▶ Action item: List, in order, all the comment lines (those beginning with "//") found under "Examples" in the text on geometric random numbers.

Geometric random numbers

Calling Sequence

R = distfun_geornd(pr)
R = distfun_geornd(pr,[m,n])
R = distfun_geornd(pr,m,n)

Parameters

pr :

a matrix of doubles, the probability of getting success in a Bernoulli trial. pr in (0,1].

m :

a 1-by-1 matrix of floating point integers, the number of rows of R

n :

a 1-by-1 matrix of floating point integers, the number of columns of R

R:

a matrix of doubles, the random numbers in the set {0,1,2,3,...}.

Description

Generates random variables from the Geometric distribution function.

Any scalar input argument is expanded to a matrix of doubles of the same size as the other input arguments.

Note - The output argument R belongs to the set {0,1,2,3,...}. This is not compatible with the grand(m,n,"geom",p) function in Scilab v5, where the choice is the set {1,2,3,...}. In other words, the calling sequence

R = grand(m,n,"geom",pr)

is equivalent to

R = distfun_geornd(pr,m,n) + 1

Examples

// set the initial seed for tests
distfun_seedset(1);
// Test with expanded pr
computed = distfun_geornd(1 ./(1:6))
expected = [1 0 14 4 12 0];

// Check expansion of pr in R = distfun_geornd(pr)
distfun_seedset(1);
N = 10;
computed = distfun_geornd(1 ./(1:6))

// Check R = distfun_geornd(pr,v)
computed = distfun_geornd(0.2,[4 5])

// Check mean and variance
N = 5000;
pr = 0.3;
R = distfun_geornd(pr,[1 N]);
RM = mean(R)
RV = variance(R)
[M,V] = distfun_geostat(pr)

// Check actual distribution
pr=0.7;
N=10000;
R=distfun_geornd(pr,1,N);
Rmax=max(R);
h=scf();
distfun_inthisto(R);
h.children.children(1).children.background=-2;
M=distfun_geostat(pr);
x=0:Rmax;
y=distfun_geopdf(x,pr);
plot(x,y,"ro-");
xtitle("Geometric Random Numbers","X","Density")

▶ Information:
{"formula": "tetragonal HfNb2Au", "sg": "P4/mmm", "xc": "WC+SOC", "D(E) averaged from about 0.2 eV below to about 0.2 eV above EF [states/eV per atom]": 0.854}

{"formula": "tetragonal Ag9Zn2Al", "sg": "P4/mmm", "case": "neutral V_Ag (site 1 of 4), 24-atom simulation cell, with respect to the elemental phases", "xc": "HSE06 hybrid DFT", "remark": "doubtful: it includes the strain energy of another functional's geometry", "energy of formation [eV]": 0.62}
{"formula": "amorphous HfO2 with 6.7 F per nm²", "case": "reaction Hf(CO)2* + 4 F* → Hf vacancy + HfF4(CO)2(g) at a top Hf atom (originally bonded to 5 F and 1 O), 1.19 nm² cell", "xc": "HSE06-D3(BJ)//r²SCAN+rVV10", "remark": "not checked against measurements; a state may be metastable; one patch of a glass that a learned potential made; the surface is metastable, as it has a lower form", "desorption energy of the volatile etch product [eV]": 3.66}
{"formula": "fluorinated α-Al2O3 (0001) surface with an F coverage of 15.3 nm⁻²", "case": "reaction Al(CH3)2* + F* → Al vacancy + AlF(CH3)2(g) at a top Al atom (originally bonded to 3 O and 3 F), cell area 1.37 nm²", "xc": "RPBE//r²SCAN+rVV10", "remark": "not checked against measurements", "desorption energy of the volatile etch product [eV]": -0.39}
{"formula": "(11-20) face of alpha-AlF3", "case": "reaction AlH3* → Al vacancy + AlH3(g) at a top Al atom (originally bonded to 5 F), cell area 1.39 nm²", "xc": "rev-vdW-DF2//r²SCAN+rVV10", "remark": "not checked against measurements; a state may be metastable", "desorption energy of the volatile etch product [eV]": 2.70}
{"formula": "(100) HfF4", "case": "reaction Hf(Me2amd)2* + 2 F* → Hf vacancy + HfF2(Me2amd)2(g) (Me2amd = N,N'-dimethylacetamidinate) at a top Hf atom (originally bonded to 6 F), cell area 1.52 nm²", "xc": "RPBE//r²SCAN+rVV10", "remark": "not checked against measurements; a state may be metastable", "desorption energy of the volatile etch product [eV]": -0.39}
{"formula": "HfF4 in the amorphous phase", "case": "reaction Hf(C2H5)3* + F* → Hf vacancy + HfF(C2H5)3(g) at a top Hf atom (originally bonded to 6 F), cell area 1.39 nm²", "xc": "rev-vdW-DF2//r²SCAN+rVV10", "remark": "not checked against measurements; one site of one small amorphous model", "desorption energy of the volatile etch product [eV]": 1.98}
{"formula": "In2O3(111) (bixbyite, Ia-3, fluorinated surface, 3.4 F/nm²)", "case": "reaction In(C2H5)2* + F* → In vacancy + InF(C2H5)2(g) at a top In atom (originally bonded to 3 O and 3 F), cell area 1.78 nm²", "xc": "rev-vdW-DF2//r²SCAN+rVV10", "remark": "not checked against measurements; a state may be metastable", "desorption energy of the volatile etch product [eV]": 2.06}
{"formula": "fluorinated wurtzite ZnO (10-10) surface with an F coverage of 11.9 nm⁻²", "case": "reaction Zn(CF3COO)* + F* → Zn vacancy + ZnF(CF3COO)(g) at a top Zn atom (originally bonded to 4 F and 1 O), cell area 1.34 nm²", "xc": "RPBE//r²SCAN+rVV10", "remark": "not checked against measurements; the surface is metastable, as it has a lower form", "desorption energy of the volatile etch product [eV]": 0.81}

Tb3CuGa3 [C2/m] by r2SCAN meta-GGA -> volume 21.8 Å³ per atom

interstitial H in amorphous In-Ga-Zn oxide (In:Ga:Zn = 3:1:1), charge -1, as a hydroxyl whose O is bonded to Zn at 1.95 Å, Zn at 2.03 Å, In at 2.18 Å, with the next O 2.01 Å from H; DFT (r2SCAN) (remark: a learned potential made the glass; this method's wavenumbers just missed their lab check); ν_O-H (harmonic): 3667 1/cm; length of the O–H bond: 0.969 angstrom; Bader charge of H: 0.57 e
compound	symmetry	method	volume [Å³ per atom]
NiCo3TaZr	R3m	BEEF-vdW	13.4
ordered CuSnAsP0.5Sb0.5	P1	PET-OMat-S (machine-learned potential)	25.1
titanium aluminum antimonide (Ti4AlSb) [C2/m, No. 12], (110) surface, 13.6 Å thick by PBEsol -> density of states N(E) averaged over approximately E_F ± 0.2 eV 1.182 states/eV per atom
BiMnSe3 [P21/m] by r2SCAN -> density of states N(E) averaged over approximately E_F ± 0.2 eV 0.384 states/eV per atom, spin polarization near the Fermi level 31.74 %, highest spin moment of any atom 3.609 μ_B
PtCuAl intermetallic [F-43m, No. 216], (110) surface, 6.1 Å thick by r2SCAN+SOC -> density of states N(E) averaged over approximately E_F ± 0.2 eV 0.300 states/eV per atom
BaCaZn2Sn2 intermetallic [P-3m1, No. 164], (11-20) surface, 9.3 Å thick by PBEsol -> density of states N(E) averaged over approximately E_F ± 0.2 eV 0.205 states/eV per atom
RhPd4 [R-3m], (10-11) surface, 4.7 Å film by PBEsol (remark: doubtful: the average over energy may be far from the value at the Fermi level itself, and can even change the other way) -> density of states N(E) averaged over approximately E_F ± 0.2 eV 1.965 states/eV per atom
B2CLu(010) surface [Pbam, No. 55], 13.5 Å thick by r2SCAN -> density of states N(E) averaged over approximately E_F ± 0.2 eV 0.222 states/eV per atom
Ba4AgIn intermetallic [P4/mmm, No. 123], (101) surface, 7.9 Å thick by r2SCAN+SOC -> density of states N(E) averaged over approximately E_F ± 0.2 eV 0.938 states/eV per atom
Nb2Rh intermetallic [I4/mcm, No. 140], (101) surface, 10.0 Å thick by r2SCAN -> density of states N(E) averaged over approximately E_F ± 0.2 eV 1.074 states/eV per atom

DFT results

## GaAl4N2As3 (I-4m2)
r2SCAN-L results
volume: 16.8 Å³ per atom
DFT results

HSE06 predicts that CsCl-type cobalt aluminide (+3% biaxial strain in the (111) plane, other dimensions held) (remark: without LO-TO splitting) has a highest Γ-point phonon frequency of 335 cm⁻¹.
vdW-DF predicts that ZrSSe (P3m1) has an atomic volume of 26.7 Å^3/atom.
r2SCAN predicts that BaCu2As2 (P4/mmm) has a lowest optical phonon frequency at Γ (imaginary shown as negative) of 80.92 cm⁻¹, a basal-plane ρ_e-ph at room temperature of 24.12 uOhm cm, a c-axis electron-phonon resistivity at room temperature of 32.84 uOhm cm, an electron-phonon mass enhancement parameter λ of 0.457 and a conduction-electron mean free path at room temperature of 6.955 nm.
HSE06 gives trigonal Mg₂ZnSSe₂ (P3m1, trigonal) a theoretical VBM–CBM gap of 3.08 eV.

Within vdW-DF3-opt1, TaPt<sub>2</sub>Se<sub>2</sub>S<sub>3</sub>Te (space group Cm, #8) (remark: doubtful: it includes the strain energy of another functional's geometry) is found to have an energy relative to the composition-weighted average of TaPt<sub>2</sub>Se<sub>5</sub>Te and TaPt<sub>2</sub>S<sub>5</sub>Te in their Cm forms of -28.97 meV atom⁻¹.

Simulation summary

Crystal, Space group, Case, Method, Remark, Result
MnRu2Al3, P4/mmm, on the lattice of MnFe2Al3, DFT (PBEsol), -, mean distance to the nearest neighbour 2.480 Å; mean distance from the Ru site to its 8 nearest neighbours 2.491 Å
Sc2InGaN4, Amm2, -, HSE06 hybrid DFT, -, lattice constant a 3.412 Å; lattice constant b 6.844 Å; lattice constant c 9.550 Å; density 4.921 g/cm³; mean distance to the nearest neighbour 2.034 Å
Na2MgH4, I4/mmm, -, rMS-RPBEl, -, theoretical band gap 4.0 eV
MoNb2WSe8, Pmm2, -, GFN1-xTB (tight binding), without LO-TO splitting, highest zone-center phonon frequency 280 cm⁻¹
Na2K2ZnBi2, R-3m, -, PBE0, -, theoretical smallest direct gap 1.454 eV
BaSr3Zr4O12, P-42m, +1% biaxial strain in the (001) plane, GLLB-SC, -, theoretical band gap 6.5 eV
HfTaSe4, P-3m1, -, r²SCAN+rVV10+SOC, -, density of states within about 0.4 eV of the Fermi level 0.339 states/eV per atom
Pt3Ag5, Cmmm, +4.5% shear strain between [100] and [010], PET-MAD-S 1.6 (machine-learned potential), -, energy relative to the unstrained cell 6.054 meV/atom; shear stress 2.694 GPa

[r2SCAN] tetragonal Fe1 Nb4 Si1 in No. 97: total magnetic moment per atom = 0.00 μB/atom
[r²SCAN+rVV10] C16H12Br2CuN8 in P-1: absolute value of eQV_zz/h at the bromine nucleus = 223 MHz, highest pure quadrupole resonance frequency of bromine = 112 MHz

▶ Solution for this problem:
- // set the initial seed for tests
- // Test with expanded pr
- // Check expansion of pr in R = distfun_geornd(pr)
- // Check R = distfun_geornd(pr,v)
- // Check mean and variance
- // Check actual distribution